For our example, the 95% confidence interval is (1507.86, 1728.14). This means we are 95% confident that the true mean expenditure lies within this interval. The interpretation of the interval impacts our decision-making by showing that 1493 is not within this range, suggesting a significant change in expenditures.

A t-test is a statistical test used to compare the mean of a sample to a known value or another sample's mean. This test helps determine if there is a significant difference between the two means. In our problem, we used a t-test to see if the mean energy expenditure in a recent year is significantly different from that in 2001.
The test statistic for a one-sample t-test is calculated as: \[\frac{\bar{x} - \mu}{s / \sqrt{n}} \] where \(\bar{x}\) is the sample mean, \(\text{mu}\) is the population mean, \(\text{s}\) is the sample standard deviation, and \(n\) is the sample size.

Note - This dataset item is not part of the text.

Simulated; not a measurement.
{"formula": "TiNbP", "space_group": "Pnma", "property": "relaxed structure and formation energy", "method": {"name": "r²SCAN", "program": "dft", "known_error": "On compounds other than oxides and halides in our tests, it missed measured formation enthalpies by 0.06 eV per atom and volumes by 1.6% on average. Its competing phases and elements may have used any of our builds. Put on one zero, their energies agreed within 0.13 meV per atom in nine of ten, but about one magnetic run in fifty ended in another state."}, "notes": ["A learned potential took the relaxation's first steps, and DFT finished it. No distortion of lower symmetry was looked for, except any that an order of spins or orbitals brings, so the crystal may be unstable against one.", "The hull is built from a list of measured and predicted phases of these elements, in the same method. Most of those were relaxed by a learned potential and then loosely by DFT, which in a few left the potential's cell as it was.", "In our tests the cohesive energies of 22 transition metals missed by 0.4 eV per atom on average, and a compound carries its elements' errors in proportion.", "The states at the Fermi level are averaged over about 0.1 eV.", "The formation energy is relative to ω-Ti (lower in r²SCAN than its usual form), bcc Nb and black P (measured enthalpies usually start from red P or else from white P, which lies higher)."], "values": {"formation_energy_eV_per_atom": -1.057, "energy_above_hull_meV_per_atom": 40, "cohesive_energy_eV_per_atom": 5.89, "band_gap_eV": 0.0, "states_at_fermi_level_per_eV_per_atom": 0.46, "unenhanced_sommerfeld_coefficient_mJ_per_K2_per_mol_of_atoms": 1.09, "density_g_per_cm3": 6.14, "volume_Å3_per_atom": 15.49, "magnetic_order": "none", "dimensions_of_bonding": 3, "is_polar": false, "nearest_neighbours_Å": {"Nb–P": 2.49, "Ti–P": 2.58}, "neighbours": {"Ti": "5 P (2 at 2.58, 2 at 2.69 and 1 at 2.92 Å), 6 Nb at 2.87 to 3.28 Å and 4 Ti (2 at 3.28 and 2 at 3.44 Å)", "Nb": "4 P (2 at 2.49, 1 at 2.52 and 1 at 2.67 Å), 4 Nb (2 at 2.75 and 2 at 3.44 Å) and 6 Ti at 2.87 to 3.28 Å", "P": "4 Nb (2 at 2.49, 1 at 2.52 and 1 at 2.67 Å) and 5 Ti (2 at 2.58, 2 at 2.69 and 1 at 2.92 Å)"}, "lowest_mixture_of_other_formulas": [{"formula": "Nb2P", "space_group": "Pmma", "share_of_atoms": 0.5, "formation_energy_eV_per_atom": -0.931, "structure_is_from": "the Materials Project"}, {"formula": "Ti2P", "space_group": "Pnma", "share_of_atoms": 0.5, "formation_energy_eV_per_atom": -1.165, "structure_is_from": "OQMD"}], "energy_above_that_mixture_meV_per_atom": -9}, "structure": {"cell": {"a": 6.613, "b": 3.444, "c": 8.162}, "sites": [["Ti", "4c", 0.0363, 0.25, 0.1688], ["Nb", "4c", 0.1436, 0.25, 0.5614], ["P", "4c", 0.2533, 0.25, 0.8566]], "relaxed_in": "r²SCAN", "before_relaxation": {"source": "a calculated one from the Open Quantum Materials Database", "space_group": "Pnma", "cell": {"a": 6.631, "b": 3.441, "c": 8.184}, "sites": [["Ti", "4c", 0.035, 0.25, 0.1688], ["Nb", "4c", 0.1445, 0.25, 0.5615], ["P", "4c", 0.2541, 0.25, 0.856]]}}, "notes_on_the_results": {"notes": ["Through its 5 P, Ti shares edges with 6 Ti and 6 Nb, and corners with 8 Ti (Ti–P–Ti 139 to 140°) and 8 Nb. Through its 4 P, Nb shares edges with 6 Ti and 2 Nb, and corners with 8 Ti and 8 Nb (Nb–P–Nb 87 to 136°).", "The crystal lies 40 meV per atom above another structure of this formula, one built by analogy with a form of UTiP, in space group Pnma too but with its atoms arranged differently. That structure has a formation energy of −1.097 eV per atom and 15.0 Å³ per atom, and is listed with 12 atoms in its primitive cell. On its own mesh of k-points, that structure's gap is zero in r²SCAN.", "The relaxed crystal is itself among the listed phases, one built by analogy with a form of HfNbP.", "No lower state came from starting with parallel or opposed spins."]}, "run_times": {"relaxation_and_ground_state": ["The learned potential PET-MAD, first guess at the structure, which DFT may not use (12 atoms): 12 s on 4 vCPUs (Intel Xeon).", "r²SCAN single point, 9 runs (12 atoms): from 11 s (168 k-points, light settings) to 29 s (168 k-points, spin-polarised, light settings) on 4 vCPUs, summing to 2.8 min.", "r²SCAN single point, 3 runs (spin-polarised, light settings): from 7 s (12 atoms, 168 k-points) to 19 s (24 atoms, 96 k-points) on 16 vCPUs (AMD EPYC), summing to 44 s.", "r²SCAN relaxation (12 atoms, 192 k-points, 6 steps): 11 s on 16 vCPUs (AMD EPYC).", "r²SCAN single point with band energies (12 atoms, 240 k-points, bands at 226 k-points): 10 s on 16 vCPUs (AMD EPYC).", "Together these used 29 vCPU-minutes."]}}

In our case, we found the t-value to be approximately 2.112, which we compared to the critical t-value (approximately \(\pm 2.032\) for \(df = 34\) at \(\text{alpha} = 0.05\)).
Since 2.112 is greater than 2.032, we rejected the null hypothesis and concluded that there is a significant change in mean expenditure.

The level of significance, denoted \(\alpha\), is the threshold for deciding whether to reject the null hypothesis. Commonly set at 0.05, it represents a 5% risk of concluding that a difference exists when there is none (Type I error).
In hypothesis testing, we compare the p-value or test statistic to the level of significance to determine the result. For our problem, we set \(\alpha = 0.05\) and compared the calculated t-value (2.112) to the critical value (2.032).
If the test statistic exceeds the critical value, we reject the null hypothesis. In our case, since 2.112 > 2.032, we concluded that the mean expenditure has changed significantly. This use of \(\alpha\) ensures our results are statistically significant and not due to random chance.